Oh Everywhere There’s Gladness is the first exhibition in TACTIC’s programme for 2018. In conjunction with Cork Photo Gallery, TACTIC takes the premise of its show from Cork Photo Gallery’s historic location of the Lord Mayor’s Pavilion purpose built in 1903 for one of the four International Exhibitions held in Cork City between the years 1852 and 1903.
The International Exhibitions were once referred to ‘timekeepers of progress’ with their purpose to record and display advancement in
industry, science, technology and arts from many countries across the globe at that period in time. The Great Exhibition held in the Crystal Palace in London in 1851 is the best-known of these. Cork City followed closely in 1852 with the first of the exhibitions intended to stimulate the local economy after the disaster of the Famine.

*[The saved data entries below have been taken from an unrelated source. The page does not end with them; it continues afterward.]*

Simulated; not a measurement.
{"formula": "LuSF", "space_group": "R-3m", "property": "electric field gradients and quadrupole couplings", "method": {"name": "r²SCAN", "program": "dft", "known_error": "In our tests on 74 crystals, 83 quadrupole couplings of various elements lay typically 10% from the measured ones, and within 25% four times in five, though small ones can be far off."}, "notes": ["The gradients are for atoms at rest. Vzz is the tensor's principal value of largest size. A coupling is the size of eQVzz/h, for the isotope's tabulated quadrupole moment Q (Stone, IAEA, INDC(NDS)-0833, 2021). A site's number counts its element's sites in the structure's order.", "Spin–orbit coupling is left out, which can move the gradients at and beside Lu. In our tests it moved some heavy elements' by next to nothing, and Bi's in Bi₂Se₃ by over half.", "The remaining notes are on the crystal's structure and ground state.", "A real form can lie above another if it is made at high pressure or temperature. DFT can also misrank two forms, as r²SCAN puts rutile above anatase, and hcp Co above bcc.", "The gap in r²SCAN is typically 20 to 30% too narrow, by our tests."], "caution": "The crystal's structure or ground state is in some doubt; see the notes after the results.", "values": {"sites": {"Lu1": {"Vzz_1e21_V_per_m2": 7.17, "asymmetry": 0.0, "isotope": "175Lu", "quadrupole_coupling_size_MHz": 605, "highest_NQR_line_MHz": 130}, "Lu2": {"Vzz_1e21_V_per_m2": 2.49, "asymmetry": 0.0, "isotope": "175Lu", "quadrupole_coupling_size_MHz": 210, "highest_NQR_line_MHz": 45.0}, "S": {"Vzz_1e21_V_per_m2": 1.37, "asymmetry": 0.0, "Vzz_axis": "along c (towards a neighbouring Lu)", "isotope": "33S", "quadrupole_coupling_size_MHz": 2.31, "highest_NQR_line_MHz": 1.15}, "F": {"Vzz_1e21_V_per_m2": -2.7, "asymmetry": 0.0}}}, "structure": {"cell": {"a": 3.913, "c": 24.841}, "sites": [["Lu", "3a", 0, 0, 0], ["Lu", "3b", 0, 0, 0.5], ["S", "6c", 0, 0, 0.1088], ["F", "6c", 0, 0, 0.3189]], "relaxed_in": "r²SCAN", "starting_structure": "a measured one from the Crystallography Open Database"}, "ground_state": {"method": "r²SCAN", "program": "dft", "energy_above_hull_meV_per_atom": 22, "magnetic_order": "none"}, "notes_on_the_results": {"notes": ["By Löwdin's projections, S's p orbital along the axis of Vzz holds 1.58 electrons, and the two across it 1.62 each on average. These counts move charge from anions to cations, so they compare only between sites with like neighbours, and to about 0.03 electron. In our tests an imbalance of under 0.2 electron followed the gradient poorly.", "The remaining notes are on the crystal's structure and ground state.", "The crystal lies 22 meV per atom above another structure of this formula, one from our own calculations in space group Pnma."]}, "run_times": {"this_property": ["r²SCAN single point with electric field gradients (6 atoms, 432 k-points): 6 s on 4 vCPUs (AMD EPYC).", "r²SCAN single point (6 atoms, 432 k-points): 8 s on 4 vCPUs (AMD EPYC).", "Together these used 56 vCPU-seconds."]}}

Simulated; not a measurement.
{"formula": "BaAu2S2", "space_group": "I4_1/amd", "property": "Bader charges", "method": {"name": "r²SCAN+rVV10, with Bader's analysis of the density", "program": "our DFT code", "known_error": "In our tests on over 100 crystals, our DFT code's and VASP's mean charges of an element differed by 0.01 e in the median, and by about 0.3 e at most, in perchlorates, where our DFT code's match a calculation with all the electrons."}, "notes": ["A Bader charge is not an oxidation state: in a salt it's usually smaller, and in an alloy it also counts how the atoms share the space.", "Our own script averages the atoms' charges, and gives any maximum of the density on a bond between two like atoms of a non-metal or metalloid to those atoms.", "The values leave out spin–orbit coupling.", "The remaining notes are on the crystal's structure and ground state.", "The gap in r²SCAN+rVV10 is typically 20 to 30% too narrow, by our tests."], "structure": {"origin_choice": 2, "cell": {"a": 6.41, "c": 12.803}, "sites": [["Ba", "4a", 0, 0.75, 0.125], ["Au", "8d", 0, 0, 0.5], ["S", "8e", 0, 0.25, 0.1201]], "relaxed_in": "r²SCAN+rVV10", "starting_structure": "a measured one from the Crystallography Open Database"}, "values": {"mean_charges_e": {"Ba": 1.51, "Au": 0.05, "S": -0.8}, "mean_basin_volumes_Å3": {"Ba": 26.4, "Au": 27.3, "S": 25.2}}, "ground_state": {"method": "r²SCAN+rVV10", "program": "our DFT code", "energy_above_hull_meV_per_atom": 0, "magnetic_order": "none"}, "run_times": {"this_property": ["Our DFT code, r²SCAN+rVV10 single point with Bader charges (10 atoms, 147 k-points): 12 s on 4 vCPUs (AMD EPYC)."]}}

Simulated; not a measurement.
{"formula": "SnB2S4", "space_group": "P2_1/c", "property": "spin–orbit splittings at the band edges", "method": {"name": "r²SCAN with spin–orbit coupling", "program": "dft", "known_error": "In our tests on 11 semiconductors with no atom heavier than tellurium, r²SCAN's split-off energies were typically 5% under the measured ones (in Carrier and Wei, arXiv:cond-mat/0403409), while its gaps are usually too narrow, and its spin splittings have had only one test against measurement (Sakano et al., arXiv:1205.3005)."}, "notes": ["The bands, and so the gap, were made self-consistent with spin–orbit coupling, with no atom moved.", "The crystal has an inversion, which with time reversal keeps every level twofold, so no band's spins are split.", "Coordinates of k are in the reciprocal axes of the conventional cell.", "The remaining notes are on the crystal's structure and ground state.", "The gap in r²SCAN is typically 20 to 30% too narrow, by our tests."], "values": {"r²SCAN_gap_without_the_coupling_eV": 1.98, "r²SCAN_gap_with_the_coupling_eV": 1.95, "valence_top_at": "near k = (0.11, 0, 0.11)", "conduction_bottom_at": "zone-boundary point k = (0.5, 0, 0)", "valence_spin_splitting_meV": 0, "valence_spin_splitting_coefficient_α_eV_Å": 0, "conduction_spin_splitting_meV": 0, "conduction_spin_splitting_coefficient_α_eV_Å": 0}, "structure": {"cell": {"a": 6.526, "b": 14.295, "c": 6.06, "beta": 111.56}, "sites": [["Sn", "4e", 0.2196, 0.1113, 0.2548], ["B", "4e", 0.2713, 0.7281, 0.8214], ["B", "4e", 0.4686, 0.5803, 0.5816], ["S", "4e", 0.0874, 0.7374, 0.0051], ["S", "4e", 0.2668, 0.0062, 0.8578], ["S", "4e", 0.3771, 0.6003, 0.8445], ["S", "4e", 0.4679, 0.1952, 0.0406]], "relaxed_in": "r²SCAN", "starting_structure": "a guess, made by putting other elements into another crystal's structure, and relaxing or resizing it with learned potentials"}, "ground_state": {"method": "r²SCAN", "program": "dft", "energy_above_hull_meV_per_atom": 19, "magnetic_order": "none"}, "notes_on_the_results": {"notes": ["Without the coupling, neither edge is a threefold level that lies clear of the other bands, so no split-off energy is given."]}, "run_times": {"this_property": ["r²SCAN+SOC single point with band energies (28 atoms, 20 k-points, with a search for the band edges over many further k-points): 26 s on 16 vCPUs (AMD EPYC)."]}}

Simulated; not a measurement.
{"formula": "PdPtIn2", "space_group": "Fm-3m", "property": "plasma frequency and Fermi velocity", "method": {"name": "r²SCAN", "program": "The DFT code and BoltzTraP2 26.3.1", "known_error": "In our tests on 28 metals, its plasma frequencies missed the measured ones by 13% in the median and were mostly too high, most of all in the magnets Fe and FeSn, at 1.7 and 2.6 times the measured."}, "notes": ["BoltzTraP2 interpolated the bands from 104 irreducible k-points. The sums over the Fermi surface are at 300 K, without spin–orbit coupling. The plasma frequency is Drude's, unscreened. All electrons are taken to have one mean free path λ, which isn't calculated. Correlations that make electrons heavier are left out."], "structure": {"cell": {"a": 6.549}, "sites": [["Pd", "4a", 0, 0, 0], ["Pt", "4b", 0.5, 0.5, 0.5], ["In", "8c", 0.25, 0.25, 0.25]], "relaxed_in": "r²SCAN", "starting_structure": "a calculated one from the Alexandria database"}, "values": {"plasma_frequency_eV": 7.82, "rms_fermi_velocity_1e5_m_per_s": 11.5, "resistivity_times_mean_free_path_1e-16_ohm_m2": 9.34}, "ground_state": {"method": "r²SCAN", "program": "dft", "energy_above_hull_meV_per_atom": 60, "magnetic_order": "none"}, "notes_on_the_results": {"notes": ["On their own k-mesh, these sums have 0.31 states per eV and atom at the Fermi level."]}, "run_times": {"this_property": ["r²SCAN single point with band energies, 3 runs (4 atoms, 9×9×9 k-mesh): from 6 s (bands at 104 k-points) to 9 s (bands at 320 k-points) on 4 vCPUs (AMD EPYC), summing to 22 s.", "BoltzTraP2, band interpolation and Boltzmann transport, 2 runs (4 atoms, 3 bands): 7 s (45 irreducible k-points) and 8 s (104 irreducible k-points) on 4 vCPUs (AMD EPYC).", "Together these used 2.5 vCPU-minutes."]}}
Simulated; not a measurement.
{"formula": "Au2PdAl", "space_group": "Cmcm", "property": "Bader charges", "method": {"name": "r²SCAN, with Bader's analysis of the density", "program": "our DFT code", "known_error": "In our tests on over 100 crystals, our DFT code's and VASP's mean charges of an element differed by 0.01 e in the median, and by about 0.3 e at most, in perchlorates, where our DFT code's match a calculation with all the electrons."}, "notes": ["A Bader charge is not an oxidation state: in a salt it's usually smaller, and in an alloy it also counts how the atoms share the space.", "Our own script averages the atoms' charges, and gives any maximum of the density on a bond between two like atoms of a non-metal or metalloid to those atoms.", "Electrons between the atoms, as in an electride, count as an atom's unless the density has a maximum there.", "The values leave out spin–orbit coupling."], "structure": {"cell": {"a": 3.013, "b": 11.323, "c": 7.594}, "sites": [["Au", "8f", 0, 0.1241, 0.058], ["Pd", "4c", 0, 0.4441, 0.25], ["Al", "4c", 0, 0.7659, 0.25]], "relaxed_in": "r²SCAN", "starting_structure": "a calculated one from the Alexandria database"}, "values": {"mean_charges_e": {"Au": -0.76, "Pd": -0.49, "Al": 2.01}, "mean_basin_volumes_Å3": {"Au": 20.8, "Pd": 17.5, "Al": 5.8}}, "ground_state": {"method": "r²SCAN", "program": "our DFT code", "energy_above_hull_meV_per_atom": 67, "magnetic_order": "none"}, "notes_on_the_results": {"notes": ["The remaining notes are on the crystal's structure and ground state.", "The crystal's relaxation began in space group P2_1/m with 8 atoms in the primitive cell, and ended within 0.03 Å of the higher symmetry of space group Cmcm.", "Another structure of this formula, one from Alexandria in space group Fmmm, lies 30 meV per atom below the crystal."]}, "run_times": {"this_property": ["Our DFT code, r²SCAN single point with Bader charges (8 atoms, 800 k-points): 71 s on 4 vCPUs (Intel Xeon)."]}}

In 1902 &1903 the Cork International Exhibition was held on the grounds of what later became known Fitzgerald’s Park.
Oh Everywhere There’s Gladness aims to pay homage to those International Exhibitions through two artists contemporary interpretations.
Maeve Lynch’s invisible rebuilding of the various pavilions by mapping soundscapes throughout the park for the duration of the exhibition allows the old fairs to be reimagined in the digital age.
Michael Cleary’s repurposing of found industrial materials questions their use or need in today’s society contrasting their absolute necessity throughout the Industrial revolution of the 1800s.